| CPC G06F 3/064 (2013.01) [G06F 3/0626 (2013.01); G06F 3/0671 (2013.01)] | 20 Claims |

|
1. A computer-implemented method for indexing a data item in a data storage system and handling metadata updates, the method comprising:
dividing, by the data storage system, the data item into one or more large blocks;
dividing, by the data storage system, each large block into a plurality of small blocks;
calculating, by the data storage system, a strong hash value for each of the small blocks of a respective large block and storing a respective list of the strong hash values calculated for the respective large block with a pointer to a location of the respective large block;
from the respective list of strong hash values calculated for the respective large block, selecting, by the data storage system, one or more representative strong hash values for the respective large block;
compiling, by the data storage system, a sparse index of weak hashes by calculating, for each of the one or more representative strong hash values, a respective weak hash, wherein each respective weak hash corresponds to a respective strong hash value for a respective large block;
storing, by the data storage system, the sparse index in a fast-access memory, wherein the fast-access memory comprises a random access memory (RAM), and wherein respective lists of strong hash values are stored in a disk storage, wherein the disk storage comprises a spinning disk storage or a solid-state drive (SSD);
receiving, by the data storage system, a metadata update request;
determining, by the data storage system, whether an incoming data item corresponding to the metadata update request already exists on the data storage system using the sparse index of weak hashes stored in the fast-access memory; and
rejecting, by the data storage system, the incoming data item based on determining that the incoming data item already exists on the data storage system.
|

=======

TASKS TO PERFORM:
A: Using the patent claim above, give short answers to these:
(i) Into what is each large block divided?
(ii) What kind of request does the data storage system receive?
(iii) How many claims does the header line list?
B: Decide whether each statement agrees with the patent claim above. Reply yes or no to each and quote the words that settle it.
(i) The sparse index is stored in a spinning disk storage.
(ii) A strong hash value is calculated for each small block of a large block.
(iii) The incoming data item is accepted when it is found to exist already on the data storage system.

=======

First-principles data

* cubic zinc manganese chromium sulfide (ZnMnCr4S8) (F-43m): r²SCAN calculated electronic band gap 1.0 eV
* monoclinic lithium nickel oxide (LiNiO2) (C2/m): r2SCANh magnetization M 0.0 μB/atom
* monoclinic barium arsenide (BaAs2) (Pc): r2SCAN+rVV10 theoretical density 5.40 g/cm3, decomposition energy ΔEd (compound minus competing phases) -3 meV per atom, cohesion energy 3.77 eV per atom
* hexagonal cesium arsenide (Cs3As) (P6_3/m): r2SCAN+rVV10 magnetization M 0.0 μB/atom
* triclinic Ag1 Bi1 P2 S6 (P-1): r2SCAN+rVV10 calculated electronic band gap 1.4 eV; vs lab value: band gap 1.7 eV (powder, 295 K, diffuse reflectance)
* monoclinic Br2 O2 Sr2 Zn1 (P2_1/m): HSEsol magnetization M 0.0 μB/atom
* tetragonal sodium silver aluminum telluride (NaAgAl2Te4) (I-4): r2SCAN+rVV10 atomic volume 32 A^3/atom
* orthorhombic rubidium gold antimonide (Rb2AuSb) (Cmcm): HSE calculated lowest direct bandgap 1.68 eV
* rhombohedral CuFeO2: r2SCAN+rVV10 atomic volume 11 A^3/atom; vs lab value: volume 11.41 Å³/atom (diffraction)
* cubic La-Ag-In compound La2AgIn (Fm-3m): GGA-PBE atomic volume 30 A^3/atom
* Na2Li3AuSb2 (P63/mmc), no spin: r²SCAN bulk elastic modulus 29 GPa
* trigonal lithium niobium oxide (Li3NbO4) (P-3m1): GGA-PBEsol atomic volume 12 A^3/atom; vs lab value: Li3NbO4 (C2/m): volume 9.48 Å³/atom (300 K, diffraction)
* α-Na3SbS4: r²SCAN magnetization M 0.0 μB/atom
* cubic platinum copper silicide (Pt2CuSi) (Fm-3m): r²SCAN theoretical density 14.83 g/cm3, decomposition energy ΔEd (compound minus competing phases) 210 meV per atom, cohesion energy 5.35 eV per atom, D(EF) 0.41 per eV per atom
* rhombohedral Bi1 Ca3 I3 S3 (R-3m): r2SCAN+rVV10 atomic volume 30 A^3/atom
* rhombohedral Fe-Co-Pd compound Fe2CoPd (R-3m): r²SCAN maximum local magnetic moment 3.22 μ_B, magnetic polarization J 1.92 T, magnitude of the spin polarization at the Fermi level 70 %, magnetic energy difference ΔE = E_other − EFM (lowest-energy other order) 37 meV per magnetic atom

=======

EXPECTED RESPONSES:
A:
(i) A plurality of small blocks.
(ii) A metadata update request.
(iii) 20.

B:
(i) No: "storing, by the data storage system, the sparse index in a fast-access memory, wherein the fast-access memory comprises a random access memory (RAM)"
(ii) Yes: "calculating, by the data storage system, a strong hash value for each of the small blocks of a respective large block"
(iii) No: "rejecting, by the data storage system, the incoming data item based on determining that the incoming data item already exists on the data storage system"